» **Problem to solve**: Go through the listing below, count the lines that contain "maximum", and state the number alone.
(Beginning of Supplied data)
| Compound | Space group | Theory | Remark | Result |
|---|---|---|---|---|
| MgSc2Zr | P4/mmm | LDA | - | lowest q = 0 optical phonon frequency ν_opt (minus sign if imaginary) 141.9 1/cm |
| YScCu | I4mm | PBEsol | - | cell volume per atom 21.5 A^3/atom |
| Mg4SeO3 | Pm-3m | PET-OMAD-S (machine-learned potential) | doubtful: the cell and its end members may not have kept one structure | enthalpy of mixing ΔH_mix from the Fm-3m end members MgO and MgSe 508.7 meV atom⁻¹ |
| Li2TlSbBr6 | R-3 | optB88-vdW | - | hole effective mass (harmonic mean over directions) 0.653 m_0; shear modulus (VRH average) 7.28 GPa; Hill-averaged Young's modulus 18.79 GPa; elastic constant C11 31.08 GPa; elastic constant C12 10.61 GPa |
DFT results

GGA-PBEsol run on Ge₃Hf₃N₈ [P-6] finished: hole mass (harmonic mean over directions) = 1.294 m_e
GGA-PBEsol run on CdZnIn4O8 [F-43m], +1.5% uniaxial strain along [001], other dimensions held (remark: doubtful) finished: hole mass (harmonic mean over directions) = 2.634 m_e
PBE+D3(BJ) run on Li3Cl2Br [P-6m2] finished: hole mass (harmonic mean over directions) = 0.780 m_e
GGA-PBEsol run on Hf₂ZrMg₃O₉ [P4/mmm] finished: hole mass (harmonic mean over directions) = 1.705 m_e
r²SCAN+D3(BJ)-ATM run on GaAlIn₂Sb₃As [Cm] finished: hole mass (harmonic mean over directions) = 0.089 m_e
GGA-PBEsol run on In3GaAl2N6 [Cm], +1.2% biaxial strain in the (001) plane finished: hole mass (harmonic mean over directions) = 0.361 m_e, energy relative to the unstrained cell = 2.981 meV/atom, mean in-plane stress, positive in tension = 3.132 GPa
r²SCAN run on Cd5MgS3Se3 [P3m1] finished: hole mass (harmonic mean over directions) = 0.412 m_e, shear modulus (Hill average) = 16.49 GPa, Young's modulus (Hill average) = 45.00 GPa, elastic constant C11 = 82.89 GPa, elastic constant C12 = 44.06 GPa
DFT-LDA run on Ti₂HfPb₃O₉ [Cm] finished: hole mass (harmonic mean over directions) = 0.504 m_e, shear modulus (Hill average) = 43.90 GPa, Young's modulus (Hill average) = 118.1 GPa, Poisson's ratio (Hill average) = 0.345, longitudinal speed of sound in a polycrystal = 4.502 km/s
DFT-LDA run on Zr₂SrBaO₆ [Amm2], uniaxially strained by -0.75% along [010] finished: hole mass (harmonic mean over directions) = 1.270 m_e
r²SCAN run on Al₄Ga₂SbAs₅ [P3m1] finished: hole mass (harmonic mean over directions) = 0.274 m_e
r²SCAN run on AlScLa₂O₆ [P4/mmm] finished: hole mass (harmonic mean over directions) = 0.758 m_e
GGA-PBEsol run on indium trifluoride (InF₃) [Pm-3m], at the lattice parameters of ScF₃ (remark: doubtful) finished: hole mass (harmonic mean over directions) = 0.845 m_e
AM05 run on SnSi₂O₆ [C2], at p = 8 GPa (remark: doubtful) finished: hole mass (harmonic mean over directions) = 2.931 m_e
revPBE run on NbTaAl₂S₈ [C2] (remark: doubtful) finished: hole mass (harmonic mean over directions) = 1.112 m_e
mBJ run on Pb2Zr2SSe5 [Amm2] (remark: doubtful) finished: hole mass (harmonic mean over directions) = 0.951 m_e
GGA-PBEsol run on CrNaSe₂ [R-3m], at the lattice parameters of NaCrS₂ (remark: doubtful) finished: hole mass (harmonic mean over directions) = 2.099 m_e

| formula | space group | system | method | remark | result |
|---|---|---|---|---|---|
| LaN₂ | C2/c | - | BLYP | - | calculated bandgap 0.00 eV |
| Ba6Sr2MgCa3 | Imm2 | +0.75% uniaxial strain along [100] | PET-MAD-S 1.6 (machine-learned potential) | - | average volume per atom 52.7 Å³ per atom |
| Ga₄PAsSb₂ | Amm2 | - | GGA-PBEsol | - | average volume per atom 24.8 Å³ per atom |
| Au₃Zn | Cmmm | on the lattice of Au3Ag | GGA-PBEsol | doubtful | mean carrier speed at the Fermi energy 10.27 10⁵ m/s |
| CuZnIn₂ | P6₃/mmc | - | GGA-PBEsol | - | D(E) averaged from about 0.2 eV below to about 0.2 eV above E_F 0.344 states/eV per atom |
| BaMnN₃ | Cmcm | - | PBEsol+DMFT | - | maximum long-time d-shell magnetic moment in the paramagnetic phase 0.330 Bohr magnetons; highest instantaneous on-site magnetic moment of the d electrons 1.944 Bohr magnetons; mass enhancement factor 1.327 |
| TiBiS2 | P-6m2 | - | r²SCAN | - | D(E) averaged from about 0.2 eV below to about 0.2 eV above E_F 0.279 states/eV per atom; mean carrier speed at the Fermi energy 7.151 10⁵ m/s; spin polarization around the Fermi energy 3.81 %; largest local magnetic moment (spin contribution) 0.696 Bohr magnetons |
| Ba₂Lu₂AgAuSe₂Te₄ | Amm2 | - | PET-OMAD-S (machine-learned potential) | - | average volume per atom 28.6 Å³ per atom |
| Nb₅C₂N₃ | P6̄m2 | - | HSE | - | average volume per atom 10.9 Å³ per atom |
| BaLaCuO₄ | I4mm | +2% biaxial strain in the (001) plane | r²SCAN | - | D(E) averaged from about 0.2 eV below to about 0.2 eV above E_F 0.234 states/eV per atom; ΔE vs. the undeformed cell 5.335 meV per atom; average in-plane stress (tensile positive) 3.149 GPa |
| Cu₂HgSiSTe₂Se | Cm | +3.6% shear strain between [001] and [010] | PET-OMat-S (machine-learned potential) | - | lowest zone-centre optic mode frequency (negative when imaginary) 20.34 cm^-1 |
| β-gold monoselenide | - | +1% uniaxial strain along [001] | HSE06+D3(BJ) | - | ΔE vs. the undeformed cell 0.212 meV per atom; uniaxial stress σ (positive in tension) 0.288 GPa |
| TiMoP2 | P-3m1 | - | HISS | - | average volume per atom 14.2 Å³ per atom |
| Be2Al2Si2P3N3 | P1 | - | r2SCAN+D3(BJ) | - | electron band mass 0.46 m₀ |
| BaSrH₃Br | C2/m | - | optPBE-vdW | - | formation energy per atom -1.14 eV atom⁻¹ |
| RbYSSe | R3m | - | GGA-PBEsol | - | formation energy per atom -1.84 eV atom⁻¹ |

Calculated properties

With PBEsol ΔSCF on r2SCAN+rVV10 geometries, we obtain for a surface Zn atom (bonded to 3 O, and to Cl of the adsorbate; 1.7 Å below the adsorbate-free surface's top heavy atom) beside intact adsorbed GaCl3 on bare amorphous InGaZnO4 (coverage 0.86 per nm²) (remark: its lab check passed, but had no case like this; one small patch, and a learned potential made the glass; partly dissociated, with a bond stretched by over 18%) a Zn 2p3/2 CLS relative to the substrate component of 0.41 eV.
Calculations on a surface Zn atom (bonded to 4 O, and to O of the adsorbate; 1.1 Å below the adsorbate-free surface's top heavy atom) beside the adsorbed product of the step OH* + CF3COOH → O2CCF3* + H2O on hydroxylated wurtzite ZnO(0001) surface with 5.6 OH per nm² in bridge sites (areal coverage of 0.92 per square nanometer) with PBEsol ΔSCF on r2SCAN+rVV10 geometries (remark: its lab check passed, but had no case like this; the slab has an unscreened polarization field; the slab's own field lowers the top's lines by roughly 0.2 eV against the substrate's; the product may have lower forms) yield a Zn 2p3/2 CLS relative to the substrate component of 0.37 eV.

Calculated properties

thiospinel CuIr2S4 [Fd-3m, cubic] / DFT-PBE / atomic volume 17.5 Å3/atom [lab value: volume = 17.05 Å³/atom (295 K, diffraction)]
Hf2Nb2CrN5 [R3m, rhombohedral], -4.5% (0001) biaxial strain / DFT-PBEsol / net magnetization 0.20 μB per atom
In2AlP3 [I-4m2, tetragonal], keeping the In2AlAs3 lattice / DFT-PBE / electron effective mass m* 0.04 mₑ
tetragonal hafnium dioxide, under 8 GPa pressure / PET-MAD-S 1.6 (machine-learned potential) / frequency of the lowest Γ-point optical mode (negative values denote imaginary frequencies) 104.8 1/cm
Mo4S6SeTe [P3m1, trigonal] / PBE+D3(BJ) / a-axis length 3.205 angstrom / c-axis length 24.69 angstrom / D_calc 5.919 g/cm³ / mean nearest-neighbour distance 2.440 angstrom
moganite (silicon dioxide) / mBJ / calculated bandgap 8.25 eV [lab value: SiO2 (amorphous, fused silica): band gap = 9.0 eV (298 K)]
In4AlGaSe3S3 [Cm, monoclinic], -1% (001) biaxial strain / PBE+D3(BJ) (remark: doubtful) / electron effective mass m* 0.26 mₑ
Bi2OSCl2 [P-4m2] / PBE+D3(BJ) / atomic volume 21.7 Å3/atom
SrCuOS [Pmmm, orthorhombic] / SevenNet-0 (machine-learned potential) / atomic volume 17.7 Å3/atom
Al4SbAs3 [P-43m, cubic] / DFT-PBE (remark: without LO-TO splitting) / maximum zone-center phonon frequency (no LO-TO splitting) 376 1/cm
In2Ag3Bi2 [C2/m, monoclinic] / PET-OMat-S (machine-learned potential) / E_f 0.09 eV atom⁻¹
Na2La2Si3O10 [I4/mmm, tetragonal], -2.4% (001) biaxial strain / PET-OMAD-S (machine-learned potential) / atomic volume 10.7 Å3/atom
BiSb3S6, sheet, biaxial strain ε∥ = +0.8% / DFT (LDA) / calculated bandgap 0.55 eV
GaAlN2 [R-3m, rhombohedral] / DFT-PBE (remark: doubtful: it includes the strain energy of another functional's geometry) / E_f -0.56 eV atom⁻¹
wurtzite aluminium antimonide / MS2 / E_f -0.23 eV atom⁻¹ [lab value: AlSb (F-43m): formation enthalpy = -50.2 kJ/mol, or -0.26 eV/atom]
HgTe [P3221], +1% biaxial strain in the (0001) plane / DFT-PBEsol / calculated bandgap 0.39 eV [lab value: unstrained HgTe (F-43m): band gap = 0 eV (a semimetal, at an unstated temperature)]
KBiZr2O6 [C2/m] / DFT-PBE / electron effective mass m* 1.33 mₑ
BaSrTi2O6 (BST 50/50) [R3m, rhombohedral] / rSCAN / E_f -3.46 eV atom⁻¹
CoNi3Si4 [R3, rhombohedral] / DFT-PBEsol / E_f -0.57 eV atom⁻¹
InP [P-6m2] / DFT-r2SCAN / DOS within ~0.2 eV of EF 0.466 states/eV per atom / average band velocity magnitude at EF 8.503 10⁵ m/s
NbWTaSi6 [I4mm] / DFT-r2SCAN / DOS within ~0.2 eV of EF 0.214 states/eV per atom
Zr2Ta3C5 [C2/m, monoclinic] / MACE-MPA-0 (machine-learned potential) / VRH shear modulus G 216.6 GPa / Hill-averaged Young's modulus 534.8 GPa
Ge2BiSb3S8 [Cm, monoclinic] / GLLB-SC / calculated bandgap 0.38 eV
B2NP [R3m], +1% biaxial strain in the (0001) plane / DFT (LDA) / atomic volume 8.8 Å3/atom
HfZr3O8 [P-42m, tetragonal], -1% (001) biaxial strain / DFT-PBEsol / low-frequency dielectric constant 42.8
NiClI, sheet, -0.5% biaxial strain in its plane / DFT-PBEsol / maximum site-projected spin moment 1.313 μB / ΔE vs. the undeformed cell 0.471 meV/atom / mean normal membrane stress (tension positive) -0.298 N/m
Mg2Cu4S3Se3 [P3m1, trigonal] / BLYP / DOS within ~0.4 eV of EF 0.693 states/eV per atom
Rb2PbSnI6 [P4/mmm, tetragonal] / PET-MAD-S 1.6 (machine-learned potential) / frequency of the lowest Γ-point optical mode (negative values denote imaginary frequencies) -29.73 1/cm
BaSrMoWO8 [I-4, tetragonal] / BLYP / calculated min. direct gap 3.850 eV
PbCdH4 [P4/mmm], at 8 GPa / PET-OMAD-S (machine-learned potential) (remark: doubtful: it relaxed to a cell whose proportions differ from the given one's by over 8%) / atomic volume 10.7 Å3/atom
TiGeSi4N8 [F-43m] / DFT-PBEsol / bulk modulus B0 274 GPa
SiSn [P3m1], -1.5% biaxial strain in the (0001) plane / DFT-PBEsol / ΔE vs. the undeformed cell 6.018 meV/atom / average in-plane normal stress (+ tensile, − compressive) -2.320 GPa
(End of Supplied data)
» **Result for this task**: 3